Investors will soon have a sense of how SpaceX shares will perform after the largest initial public offering ever — but they may need to wait several hours to get in on the trading action.

Shares of the rocket, satellite internet and artificial intelligence giant will be released for quotation at 9:50 a.m., according to Nasdaq Inc., which operates the stock exchanges where it will trade. While they will be eligible for trading ten minutes later, it would be unusual for the stock to actually open that quickly.

The opening price for an IPO is determined by the so-called stabilization agent, which in the case of SpaceX is Morgan Stanley. Their goal is to balance the supply and demand for shares before setting the opening price. Shares of AI chipmaker Cerebras Systems Inc., which had this year’s second-largest IPO, began trading on their first day just before 1 p.m. in New York.

Ahead of the indication window, pre-IPO trading in derivatives linked to SpaceX were suggesting a gain of between 30% to 50% for the stock. Elon Musk’s company, formally known as Space Exploration Technologies Corp., raised $75 billion in an offering that priced its shares at $135 each.

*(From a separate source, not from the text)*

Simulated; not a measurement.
{"formula": "Ag7Al2", "space_group": "P-3m1", "property": "optical response and colour of a metal", "method": {"name": "r²SCAN", "program": "dft", "known_error": "In our tests on 21 metals, its reflectance near 633 nm missed the measured one by 4 percentage points in the median, but by 19 to 28 in copper, TiN and AuAl₂, and in an earlier test by 38 in VN."}, "notes": ["The spectrum is that of independent particles, without local fields or spin–orbit coupling. The free electrons' damping isn't calculated, but taken as 0.1 eV. The transitions between bands are smeared by 0.1 eV, and their lifetimes, which would smooth peaks and dips, are left out.", "A reflectance is a flat surface's at normal incidence, and the colour is that of its mirror reflection in daylight. They and ε are means over polarisations. The film is free-standing and has that mean ε, and the sunlight is AM1.5G. The sphere is far smaller than the wavelength, and a value for a range is a mean over photon energy. The dip is the lowest clear local minimum from 390 to 750 nm, and its place is only rough.", "r²SCAN puts the filled d bands of Ag too high, so any transitions from them begin too low, in a true metal by some tenths of an eV.", "The lowest plasmon is taken as the first energy at which ε₁ rises through zero with an ε₂ under 2, or under 5 if that zero is sharp."], "structure": {"cell": {"a": 4.556, "c": 8.397}, "sites": [["Ag", "1a", 0, 0, 0], ["Ag", "2c", 0, 0, 0.3283], ["Ag", "2d", "1/3", "2/3", 0.1166], ["Ag", "2d", "1/3", "2/3", 0.4542], ["Al", "2d", "1/3", "2/3", 0.7806]], "relaxed_in": "r²SCAN", "starting_structure": "a calculated one from the Alexandria database"}, "values": {"unscreened_plasma_energy_of_free_electrons_eV": 8.54, "least_unscreened_plasma_energy_over_polarisations_eV": 8.16, "polarisation_of_plasmon_and_onset": "none, as they are those of the mean ε", "lowest_plasmon_eV": null, "interband_onset_eV": null, "reflectance_percent": {"450 nm": 43, "550 nm": 82, "633 nm": 94, "650 nm": 94}, "permittivity_at_633_nm": {"ε1": -14, "ε2": 1.7}, "dip_in_reflectance": {"wavelength_nm": 500, "reflectance_percent": 36}, "interband_ε2": {"0.5 eV": 27, "0.75 eV": 18, "1 eV": 5.7, "1.25 eV": 2.8, "1.5 eV": 1.6, "2 eV": 0.72, "3 eV": 9.4, "5 eV": 3.5}, "plasmonic_quality_−ε1/ε2_at_633_nm": 8.0, "colour_CIELAB": {"L*": 90, "a*": 11, "b*": 32, "C*": 33}, "sunlight_absorbed_by_an_opaque_piece_percent": 17, "daylight_through_a_10_nm_film_percent": 66, "width_of_hyperbolic_range_eV": 0.0, "absorption_of_a_small_sphere_in_water_um2_per_um3": {"400 to 700 nm": 31, "700 to 1350 nm": 0.66}, "mean_interband_ε2_from_800_to_2500_nm": 9.6}, "ground_state": {"method": "r²SCAN", "program": "dft", "energy_above_hull_meV_per_atom": 52, "magnetic_order": "none"}, "notes_on_the_results": {"notes": ["The free electrons' plasma energy is 8.54 eV (8.7 across c and 8.2 along c). The mean ε₁ first rises through zero at 6.62 eV, but with an ε₂ of 2.6 that is too damped to count as a plasmon. With such a loss a zero counts only if its width is under a fifth of its energy, and this one's width is more than that energy. The mean ε has no plasmon up to 22 eV.", "Up to 8 eV, the mean ε₂ of the transitions between bands has a local peak of 9.4 at 3.0 eV. It is already over 1 at 0.3 eV, the lowest energy that is looked at, so no onset is given. But it falls under 1 higher up. Counting only energies below 5 eV, it stays there longest from 1.76 eV, and that stretch ends at 2.24 eV.", "Between 0.5 and 5 eV, a small sphere of it in water absorbs with its most prominent peak at 2.32 eV, where its cross-section for each volume is 104 μm² per μm³ and ε is −4.0 + 2.2i for the polarisation that absorbs most. By 5 eV that cross-section has risen further, to 131. The sphere's plasmon needs ε₁ near −3.5 and a small ε₂.", "From 6.58 eV to 6.89 eV, ε₁ is negative for one polarisation and positive for another. But to count as hyperbolic it has to be larger in size than ε₂ in both, and no such range is 0.05 eV wide. Within that stretch it comes nearest at 6.83 eV, where ε is −0.05 + 2.8i across c and 0.05 + 2.8i along c."]}, "run_times": {"this_property": ["r²SCAN single point with independent-particle optics (9 atoms, 450 k-points, 118 bands, k·p interpolation between the k-points): 81 s on 4 vCPUs (AMD EPYC)."]}}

The first day of trading is often volatile, handing investors sharp gains and occasionally sharp losses. Cerebras shares soared as much as 109% in its debut last month before paring those gains to just 62% at their lowest. Meta Platforms Inc., which was known as Facebook when it debuted in 2012, jumped nearly 20% in its debut, but quickly gave that pop up to close basically flat on the day.

In the event of significant share price volatility after the opening trade, limit up-limit down rules would be triggered to temporarily halt trading. The system “is a volatility management mechanism intended to bring liquidity together to balance supply and demand in moments of volatility in a single stock,” said Scott Bacigalupo, Nasdaq’s Senior Vice President of Capital Formation.

“New IPOs trade within a 10% price band up and down from the official opening price, with bands recalculated every 30 seconds,” he said. If the stock’s bid or offer price is locked at the upper or lower band for 15 consecutive seconds, a five-minute trading halt is triggered.

Beyond the first day, investors will be watching to see whether SpaceX can avoid the stock slump that often follows a megacap IPO. Among 30 major technology IPOs in the past 15 years, the maximum decline averaged 55% in the first year, according to Truist Wealth.